_ACTIVITY:_ Write the entries out again. Each one must match exactly.
⟨
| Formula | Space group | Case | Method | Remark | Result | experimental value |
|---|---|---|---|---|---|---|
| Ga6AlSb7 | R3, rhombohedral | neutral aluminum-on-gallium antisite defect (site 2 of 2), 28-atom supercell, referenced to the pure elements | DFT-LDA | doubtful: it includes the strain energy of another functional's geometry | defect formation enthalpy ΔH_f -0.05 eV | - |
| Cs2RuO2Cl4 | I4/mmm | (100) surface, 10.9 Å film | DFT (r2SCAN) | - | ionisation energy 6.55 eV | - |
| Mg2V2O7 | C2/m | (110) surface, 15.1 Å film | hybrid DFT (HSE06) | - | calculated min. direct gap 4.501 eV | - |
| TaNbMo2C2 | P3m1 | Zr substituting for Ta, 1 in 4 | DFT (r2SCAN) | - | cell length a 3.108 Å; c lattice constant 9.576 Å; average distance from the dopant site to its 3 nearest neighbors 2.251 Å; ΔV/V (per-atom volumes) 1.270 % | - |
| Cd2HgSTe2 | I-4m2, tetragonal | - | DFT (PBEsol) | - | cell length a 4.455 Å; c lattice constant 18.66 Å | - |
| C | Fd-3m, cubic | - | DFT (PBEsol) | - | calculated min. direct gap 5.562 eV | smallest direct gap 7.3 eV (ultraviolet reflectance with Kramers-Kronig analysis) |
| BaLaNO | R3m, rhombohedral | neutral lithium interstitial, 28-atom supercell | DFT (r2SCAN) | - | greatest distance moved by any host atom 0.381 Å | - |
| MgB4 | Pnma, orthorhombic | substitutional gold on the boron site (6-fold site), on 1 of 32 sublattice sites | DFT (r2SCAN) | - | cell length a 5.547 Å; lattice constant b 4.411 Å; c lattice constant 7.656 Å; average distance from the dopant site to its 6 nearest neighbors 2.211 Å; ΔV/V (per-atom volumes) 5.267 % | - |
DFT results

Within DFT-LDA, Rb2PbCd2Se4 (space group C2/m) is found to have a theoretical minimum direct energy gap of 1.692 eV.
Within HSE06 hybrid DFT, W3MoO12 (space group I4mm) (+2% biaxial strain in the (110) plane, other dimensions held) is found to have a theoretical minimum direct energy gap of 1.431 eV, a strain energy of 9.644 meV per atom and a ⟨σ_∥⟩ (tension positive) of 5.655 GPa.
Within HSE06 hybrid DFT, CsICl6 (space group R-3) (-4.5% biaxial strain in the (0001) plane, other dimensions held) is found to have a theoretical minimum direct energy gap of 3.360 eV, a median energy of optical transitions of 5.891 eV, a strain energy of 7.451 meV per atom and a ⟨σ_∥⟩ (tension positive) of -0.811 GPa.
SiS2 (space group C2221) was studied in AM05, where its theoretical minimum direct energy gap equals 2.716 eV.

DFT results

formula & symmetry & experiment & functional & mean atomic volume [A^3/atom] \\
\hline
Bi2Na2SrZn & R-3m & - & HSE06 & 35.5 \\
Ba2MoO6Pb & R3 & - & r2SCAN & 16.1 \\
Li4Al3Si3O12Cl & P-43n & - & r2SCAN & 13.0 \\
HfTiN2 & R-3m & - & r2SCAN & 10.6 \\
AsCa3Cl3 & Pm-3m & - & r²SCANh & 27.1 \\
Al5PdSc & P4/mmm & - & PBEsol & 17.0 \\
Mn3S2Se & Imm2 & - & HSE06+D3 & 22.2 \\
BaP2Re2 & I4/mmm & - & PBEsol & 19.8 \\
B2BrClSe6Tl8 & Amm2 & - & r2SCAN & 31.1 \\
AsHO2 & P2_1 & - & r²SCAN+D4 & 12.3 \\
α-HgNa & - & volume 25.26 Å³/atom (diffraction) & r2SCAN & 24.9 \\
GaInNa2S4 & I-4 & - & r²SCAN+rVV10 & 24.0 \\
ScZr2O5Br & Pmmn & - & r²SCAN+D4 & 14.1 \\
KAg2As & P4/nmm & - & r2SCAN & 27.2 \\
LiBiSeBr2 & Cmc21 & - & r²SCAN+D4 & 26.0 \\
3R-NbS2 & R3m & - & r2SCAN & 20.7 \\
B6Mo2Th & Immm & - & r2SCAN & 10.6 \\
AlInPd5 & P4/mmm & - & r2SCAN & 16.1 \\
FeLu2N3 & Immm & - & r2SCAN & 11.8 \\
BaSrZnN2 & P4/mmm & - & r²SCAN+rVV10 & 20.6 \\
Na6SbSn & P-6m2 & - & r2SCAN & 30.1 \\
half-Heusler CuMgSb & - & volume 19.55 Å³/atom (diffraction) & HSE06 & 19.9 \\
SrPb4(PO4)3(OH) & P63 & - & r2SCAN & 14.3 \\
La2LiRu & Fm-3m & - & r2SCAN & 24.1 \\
⟩
_WRITTEN RESPONSE:_
| Formula | Space group | Case | Method | Remark | Result | experimental value |
|---|---|---|---|---|---|---|
| Ga6AlSb7 | R3, rhombohedral | neutral aluminum-on-gallium antisite defect (site 2 of 2), 28-atom supercell, referenced to the pure elements | DFT-LDA | doubtful: it includes the strain energy of another functional's geometry | defect formation enthalpy ΔH_f -0.05 eV | - |
| Cs2RuO2Cl4 | I4/mmm | (100) surface, 10.9 Å film | DFT (r2SCAN) | - | ionisation energy 6.55 eV | - |
| Mg2V2O7 | C2/m | (110) surface, 15.1 Å film | hybrid DFT (HSE06) | - | calculated min. direct gap 4.501 eV | - |
| TaNbMo2C2 | P3m1 | Zr substituting for Ta, 1 in 4 | DFT (r2SCAN) | - | cell length a 3.108 Å; c lattice constant 9.576 Å; average distance from the dopant site to its 3 nearest neighbors 2.251 Å; ΔV/V (per-atom volumes) 1.270 % | - |
| Cd2HgSTe2 | I-4m2, tetragonal | - | DFT (PBEsol) | - | cell length a 4.455 Å; c lattice constant 18.66 Å | - |
| C | Fd-3m, cubic | - | DFT (PBEsol) | - | calculated min. direct gap 5.562 eV | smallest direct gap 7.3 eV (ultraviolet reflectance with Kramers-Kronig analysis) |
| BaLaNO | R3m, rhombohedral | neutral lithium interstitial, 28-atom supercell | DFT (r2SCAN) | - | greatest distance moved by any host atom 0.381 Å | - |
| MgB4 | Pnma, orthorhombic | substitutional gold on the boron site (6-fold site), on 1 of 32 sublattice sites | DFT (r2SCAN) | - | cell length a 5.547 Å; lattice constant b 4.411 Å; c lattice constant 7.656 Å; average distance from the dopant site to its 6 nearest neighbors 2.211 Å; ΔV/V (per-atom volumes) 5.267 % | - |
DFT results

Within DFT-LDA, Rb2PbCd2Se4 (space group C2/m) is found to have a theoretical minimum direct energy gap of 1.692 eV.
Within HSE06 hybrid DFT, W3MoO12 (space group I4mm) (+2% biaxial strain in the (110) plane, other dimensions held) is found to have a theoretical minimum direct energy gap of 1.431 eV, a strain energy of 9.644 meV per atom and a ⟨σ_∥⟩ (tension positive) of 5.655 GPa.
Within HSE06 hybrid DFT, CsICl6 (space group R-3) (-4.5% biaxial strain in the (0001) plane, other dimensions held) is found to have a theoretical minimum direct energy gap of 3.360 eV, a median energy of optical transitions of 5.891 eV, a strain energy of 7.451 meV per atom and a ⟨σ_∥⟩ (tension positive) of -0.811 GPa.
SiS2 (space group C2221) was studied in AM05, where its theoretical minimum direct energy gap equals 2.716 eV.

DFT results

formula & symmetry & experiment & functional & mean atomic volume [A^3/atom] \\
\hline
Bi2Na2SrZn & R-3m & - & HSE06 & 35.5 \\
Ba2MoO6Pb & R3 & - & r2SCAN & 16.1 \\
Li4Al3Si3O12Cl & P-43n & - & r2SCAN & 13.0 \\
HfTiN2 & R-3m & - & r2SCAN & 10.6 \\
AsCa3Cl3 & Pm-3m & - & r²SCANh & 27.1 \\
Al5PdSc & P4/mmm & - & PBEsol & 17.0 \\
Mn3S2Se & Imm2 & - & HSE06+D3 & 22.2 \\
BaP2Re2 & I4/mmm & - & PBEsol & 19.8 \\
B2BrClSe6Tl8 & Amm2 & - & r2SCAN & 31.1 \\
AsHO2 & P2_1 & - & r²SCAN+D4 & 12.3 \\
α-HgNa & - & volume 25.26 Å³/atom (diffraction) & r2SCAN & 24.9 \\
GaInNa2S4 & I-4 & - & r²SCAN+rVV10 & 24.0 \\
ScZr2O5Br & Pmmn & - & r²SCAN+D4 & 14.1 \\
KAg2As & P4/nmm & - & r2SCAN & 27.2 \\
LiBiSeBr2 & Cmc21 & - & r²SCAN+D4 & 26.0 \\
3R-NbS2 & R3m & - & r2SCAN & 20.7 \\
B6Mo2Th & Immm & - & r2SCAN & 10.6 \\
AlInPd5 & P4/mmm & - & r2SCAN & 16.1 \\
FeLu2N3 & Immm & - & r2SCAN & 11.8 \\
BaSrZnN2 & P4/mmm & - & r²SCAN+rVV10 & 20.6 \\
Na6SbSn & P-6m2 & - & r2SCAN & 30.1 \\
half-Heusler CuMgSb & - & volume 19.55 Å³/atom (diffraction) & HSE06 & 19.9 \\
SrPb4(PO4)3(OH) & P63 & - & r2SCAN & 14.3 \\
La2LiRu & Fm-3m & - & r2SCAN & 24.1 \\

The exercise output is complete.